_Exercise instructions_
Using the text on heavy hitters below, please state what the parameter C defines in the algorithm due to Misra and Gries.

_Provided text_
Recall the algorithm for finding heavy hitters in insertions-only stream mentioned in Lecture 7. This algorithm, due to Misra and Gries, proceeds as follows. Let $C$ be a parameter, defining the number of counters maintained by the algorithm. The algorithm maintains a set $T$ of up to $C$ elements, and for every $i \in T$ maintains a counter $c_i$. Initially $T=\emptyset$. Then, for each stream element $i$:
\begin{itemize}
\item If $i \in T$, then $c_i=c_i+1$
\item Else
\begin{itemize}
\item If $|T|<C$, then $T=T \cup \{i\}$ and $c_i=1$
\item Else for all $j \in T$ do $c_j=c_j-1$
\end{itemize}
\item Remove from $T$ all items $i$ such that $c_i=0$
\end{itemize}

In Lecture 7, we have seen that some algorithms  do more than just find heavy hitters. In particular, we have seen that Count-Min provides $\ell_1$ point query guarantees, i.e., for each element $i$, it provides an estimate of the $i$-th frequency up to an error term of the form $\frac{1}{k} \|x_{tail(k)}\|_1$, where $x$ is the frequency vector and $tail(k)$ denotes all coordinates of $x$ except for the $k$ largest ones. When the stream contains a small number of very frequent elements, 
$\|x_{tail(k)}\|_1$ can be much smaller than $\|x\|_1$.

_Material provided_

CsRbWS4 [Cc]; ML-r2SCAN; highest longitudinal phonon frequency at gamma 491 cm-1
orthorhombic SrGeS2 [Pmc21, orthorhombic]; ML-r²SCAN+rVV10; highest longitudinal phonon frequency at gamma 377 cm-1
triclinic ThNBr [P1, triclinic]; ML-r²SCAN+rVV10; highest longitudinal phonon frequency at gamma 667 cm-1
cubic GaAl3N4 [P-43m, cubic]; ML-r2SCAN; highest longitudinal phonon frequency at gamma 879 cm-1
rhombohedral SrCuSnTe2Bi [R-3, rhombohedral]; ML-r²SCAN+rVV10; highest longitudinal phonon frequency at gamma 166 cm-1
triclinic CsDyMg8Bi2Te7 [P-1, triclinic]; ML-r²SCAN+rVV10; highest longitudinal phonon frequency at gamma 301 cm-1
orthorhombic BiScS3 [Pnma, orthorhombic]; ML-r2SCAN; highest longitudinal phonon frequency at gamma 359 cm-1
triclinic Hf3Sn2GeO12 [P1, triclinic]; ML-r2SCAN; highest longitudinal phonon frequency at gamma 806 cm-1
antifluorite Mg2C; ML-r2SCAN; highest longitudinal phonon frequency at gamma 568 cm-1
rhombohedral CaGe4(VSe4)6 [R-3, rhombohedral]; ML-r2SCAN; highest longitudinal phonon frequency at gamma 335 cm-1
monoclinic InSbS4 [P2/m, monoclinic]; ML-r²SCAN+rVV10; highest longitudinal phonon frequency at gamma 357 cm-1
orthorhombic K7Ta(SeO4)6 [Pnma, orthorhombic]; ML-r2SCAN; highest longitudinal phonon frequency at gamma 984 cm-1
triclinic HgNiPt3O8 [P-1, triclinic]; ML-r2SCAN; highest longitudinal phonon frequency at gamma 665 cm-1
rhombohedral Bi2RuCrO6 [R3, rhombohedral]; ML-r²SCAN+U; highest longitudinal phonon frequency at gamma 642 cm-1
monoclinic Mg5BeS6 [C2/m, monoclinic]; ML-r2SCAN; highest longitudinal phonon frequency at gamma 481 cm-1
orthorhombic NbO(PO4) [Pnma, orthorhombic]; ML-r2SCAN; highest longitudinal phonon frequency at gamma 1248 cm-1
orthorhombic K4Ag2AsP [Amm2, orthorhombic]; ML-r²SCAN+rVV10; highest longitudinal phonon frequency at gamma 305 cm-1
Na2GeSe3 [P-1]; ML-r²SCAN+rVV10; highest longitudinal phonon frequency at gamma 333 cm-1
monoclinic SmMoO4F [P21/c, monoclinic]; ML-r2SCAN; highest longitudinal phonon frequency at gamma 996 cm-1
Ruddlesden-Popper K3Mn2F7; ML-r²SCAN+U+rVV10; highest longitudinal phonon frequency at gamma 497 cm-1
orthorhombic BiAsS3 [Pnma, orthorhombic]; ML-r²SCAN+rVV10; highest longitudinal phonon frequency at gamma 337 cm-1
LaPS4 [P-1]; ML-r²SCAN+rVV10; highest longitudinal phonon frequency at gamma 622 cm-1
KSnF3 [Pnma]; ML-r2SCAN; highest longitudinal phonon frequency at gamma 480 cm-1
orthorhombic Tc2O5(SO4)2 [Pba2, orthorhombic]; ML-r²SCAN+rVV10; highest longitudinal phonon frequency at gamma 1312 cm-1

--

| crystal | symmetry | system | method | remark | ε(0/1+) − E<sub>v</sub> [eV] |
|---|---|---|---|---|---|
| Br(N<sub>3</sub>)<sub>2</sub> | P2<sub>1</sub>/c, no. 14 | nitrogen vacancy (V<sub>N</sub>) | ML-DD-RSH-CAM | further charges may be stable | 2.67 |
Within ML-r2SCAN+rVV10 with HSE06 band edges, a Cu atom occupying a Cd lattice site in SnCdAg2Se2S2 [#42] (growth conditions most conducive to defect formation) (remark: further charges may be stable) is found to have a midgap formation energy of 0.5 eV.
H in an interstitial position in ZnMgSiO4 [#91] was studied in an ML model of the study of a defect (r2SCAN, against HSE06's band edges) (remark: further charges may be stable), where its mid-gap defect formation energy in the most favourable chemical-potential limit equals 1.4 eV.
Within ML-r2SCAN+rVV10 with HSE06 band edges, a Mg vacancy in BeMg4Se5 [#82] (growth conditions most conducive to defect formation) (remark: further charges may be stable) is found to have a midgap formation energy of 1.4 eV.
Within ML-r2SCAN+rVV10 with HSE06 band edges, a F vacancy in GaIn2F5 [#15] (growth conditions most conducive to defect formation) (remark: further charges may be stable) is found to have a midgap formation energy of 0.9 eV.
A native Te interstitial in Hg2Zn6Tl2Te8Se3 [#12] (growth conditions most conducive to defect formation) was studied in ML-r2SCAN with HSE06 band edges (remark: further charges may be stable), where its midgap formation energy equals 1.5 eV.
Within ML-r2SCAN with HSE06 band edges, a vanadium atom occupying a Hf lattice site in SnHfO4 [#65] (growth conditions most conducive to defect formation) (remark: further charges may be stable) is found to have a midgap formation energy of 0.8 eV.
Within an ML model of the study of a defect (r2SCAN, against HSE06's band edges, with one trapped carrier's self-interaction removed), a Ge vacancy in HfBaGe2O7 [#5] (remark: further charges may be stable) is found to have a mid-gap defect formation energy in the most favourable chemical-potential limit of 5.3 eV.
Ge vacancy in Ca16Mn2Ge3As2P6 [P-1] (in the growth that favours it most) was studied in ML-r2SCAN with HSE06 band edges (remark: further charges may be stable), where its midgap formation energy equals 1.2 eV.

_Task response_
The number of counters maintained by the algorithm.